### Your assignment
What lines in the following entries hold the word "ambient"? Copy each one.

Dataset entries

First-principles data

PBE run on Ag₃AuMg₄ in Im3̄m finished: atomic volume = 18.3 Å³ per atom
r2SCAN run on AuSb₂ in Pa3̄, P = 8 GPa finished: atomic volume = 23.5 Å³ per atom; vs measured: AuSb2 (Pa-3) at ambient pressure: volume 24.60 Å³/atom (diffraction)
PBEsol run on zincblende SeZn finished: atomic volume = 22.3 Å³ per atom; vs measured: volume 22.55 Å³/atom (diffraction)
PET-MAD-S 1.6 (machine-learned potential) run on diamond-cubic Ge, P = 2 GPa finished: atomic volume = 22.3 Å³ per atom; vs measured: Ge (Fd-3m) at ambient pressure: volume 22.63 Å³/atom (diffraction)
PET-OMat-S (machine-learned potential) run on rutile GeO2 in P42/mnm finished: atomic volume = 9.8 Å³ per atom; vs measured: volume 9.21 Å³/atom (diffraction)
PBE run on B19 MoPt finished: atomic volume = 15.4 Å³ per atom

### Written response
r2SCAN run on AuSb₂ in Pa3̄, P = 8 GPa finished: atomic volume = 23.5 Å³ per atom; vs measured: AuSb2 (Pa-3) at ambient pressure: volume 24.60 Å³/atom (diffraction)
PET-MAD-S 1.6 (machine-learned potential) run on diamond-cubic Ge, P = 2 GPa finished: atomic volume = 22.3 Å³ per atom; vs measured: Ge (Fd-3m) at ambient pressure: volume 22.63 Å³/atom (diffraction)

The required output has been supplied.